For the next few years I was boss of the ranch. When I was 12 years of age they sent me to the old Maacama school, which was a mile and a half away. My brother and sister would haul me there in a little home made wagon. It was a pretty rough road over the rocks and brush. Each one of us had a little red dinner pail. I never see a school child carrying a dinner bucket but what I am envious of its contents. Two hard-boiled eggs, two pieces of bread with jam or jelly between, a piece of pie, some cookies and a green onion and a bottle of milk. A feast fit for a hungry king! Nowadays onions do not go to school. Garlic may be admissable with caviar and a sprinkle of limberger. At the old school house of woodpecker holes and yellow jackets’ nests I accumulated quite a colony of “country school bugs” and barefoot “stickers.” All mothers were prepared with a trap for the bugs which brought to us a tearful inspection. Now, after 72 years school day looks have reduced themselves to babyhood beauty. A sad and peculiar trait how years circle us back to baby life—teeth, hair, and with most of us our mental faculties.

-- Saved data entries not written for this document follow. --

In3GaAs4 (space group I-42m, tetragonal), keeping the In3GaSb4 lattice
functional: HSE06 hybrid DFT
calculated band gap: 0.00 eV
experimental value: unstrained In3GaAs4 (alloy, F-43m): band gap = 0.57 eV (13 K, photoluminescence)

Al3NPAs (space group P3m1, trigonal), biaxially strained by -0.5% in the (11-20) plane
functional: HSE12
calculated band gap: 0.48 eV

HfSn4Se9Te (space group P3m1, trigonal), keeping the HfPt4Se9Te lattice
functional: HSE06 hybrid DFT
calculated band gap: 0.00 eV

ScInW2O8 (space group P-3m1, trigonal)
functional: DFT-LDA
calculated band gap: 3.28 eV

PbInFeF6 (space group P3m1, trigonal)
functional: PBE0
calculated band gap: 2.91 eV

Li3Hg2In3Te8 (space group P-4, tetragonal)
functional: HSE06 hybrid DFT
calculated band gap: 1.59 eV

CdZnSeTe (space group P3m1)
functional: HSE06 hybrid DFT
calculated band gap: 1.09 eV

Ag2Zn2In2Se3S3 (space group P1, triclinic)
functional: HSE06 hybrid DFT
calculated band gap: 1.26 eV

KCdP (space group P63/mmc, hexagonal)
functional: r2SCAN meta-GGA
calculated band gap: 0.73 eV

hexagonal delafossite YCuO2, biaxially strained by -0.5% in the (0001) plane
functional: HSE06 hybrid DFT
calculated band gap: 3.96 eV
experimental value: unstrained YCuO2 (phase not stated): optical gap = 3.5 eV

AlPSe4 (space group I-4), on the lattice of AlPS4
functional: MN12-SX
calculated band gap: 1.92 eV

ZrNi6Si4 (space group P-6m2)
functional: AM05
calculated band gap: 0.00 eV

Ni6BSn2 (space group Fm-3m, cubic)
functional: GAM
calculated band gap: 0.00 eV

Mg2LaYNi4Ga4 (space group C2/m, monoclinic)
functional: r2SCAN meta-GGA
calculated band gap: 0.00 eV

Nb5W (space group Cmmm, orthorhombic)
functional: HSE06 hybrid DFT
calculated band gap: 0.00 eV

Nb2MoO8 (space group P1), +2.4% biaxial strain in the (001) plane
functional: WC
calculated band gap: 2.21 eV

Ti3Mo5 (space group Amm2, orthorhombic)
functional: HSE06 hybrid DFT
calculated band gap: 0.00 eV

Ba2CaSbBr2Cl (space group P4/mmm, tetragonal), keeping the Sr2CaSbBr2Cl lattice
functional: rev-vdW-DF2
calculated band gap: 0.43 eV

BaNiRhGe2 (space group I-4m2, tetragonal)
functional: optB86b-vdW
calculated band gap: 0.00 eV

Sr2LaBiO6 (space group R-3)
functional: DFT (PBEsol)
calculated band gap: 2.29 eV

SrMgCu2Hg2 (space group P-3m1, trigonal)
functional: r²SCAN-L
calculated band gap: 0.00 eV

ScAgSSe (space group Cm, monoclinic), biaxially strained by -2% in the (010) plane
functional: DFT-LDA
calculated band gap: 0.67 eV

Ta4CuGa (space group I422, tetragonal)
functional: TPSS
calculated band gap: 0.00 eV

InAl2NAs2 (space group Imm2, orthorhombic), biaxially strained by -1.5% in the (100) plane
functional: HSE06 hybrid DFT
calculated band gap: 0.96 eV

Mg2SeTe (space group R-3m, rhombohedral), -0.5% [1-100] uniaxial strain
functional: HSE06 hybrid DFT
calculated band gap: 1.10 eV

Y2AlInO6 (space group Cm, monoclinic), biaxially strained by -3% in the (100) plane
functional: vdW-DF2
calculated band gap: 3.08 eV

Ba2Lu2O5 (space group P4/mmm, tetragonal)
functional: HSE06 hybrid DFT
calculated band gap: 3.43 eV

Ca2MgO3 (space group P-3m1)
functional: HSE06 hybrid DFT
calculated band gap: 5.74 eV

AgCu2Sn (space group I-4m2, tetragonal)
functional: DFT-LDA
calculated band gap: 0.00 eV

HfMoSn2S8 (space group C2/m, monoclinic), 2 GPa
functional: r2SCAN meta-GGA
calculated band gap: 0.00 eV

Ta4AlC2As (space group P-6m2, hexagonal)
functional: SOGGA
calculated band gap: 0.00 eV

TaAs (space group I41md, tetragonal), [001]–[110] shear strain: +1.5%
functional: HSE06 hybrid DFT
calculated band gap: 0.00 eV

Simulation summary

With DFT (r2SCAN), we obtain for tetragonal CoNiPd₂Cu in I4mm, no. 107 a shear modulus of 58 GPa and a Young's modulus of 157 GPa.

From country school days, with all of their boyhood sports, I merged into a regular pioneer farm boy, plowing, chopping wood, mowing hay, cradling and binding grain, and riding the range for stock. A farmer boy’s life was a lot of pleasures if it is not made too much of farm drudgery. We did not have many close neighbors and Healdsburg 72 years ago was but a few shacks. plank sidewalks, oak tracts, madrone groves, sloughs, oxen, Indians, dust, vaqueros and democrats. It was a kleidoscope picture of a store or two, saloons, blacksmith shops, a China wash house, ox yokes, chewing tobacco and revolvers. Crowning it all was the unsurpassed virgin beauty of its mountains, its forests, streams and flower-covered lands. Do not wish to grow old, but it is really pleasant to march with the years from pioneer days, through a favored land, with God’s good people, on toward the century mark. Now for just ahead I would go, like one “who wraps the drapery of his couch about him and lies down to pleasant dreams.”
[Julius Myron Alexander ("Poet Laureate of Sonoma County") was my great-great-uncle.]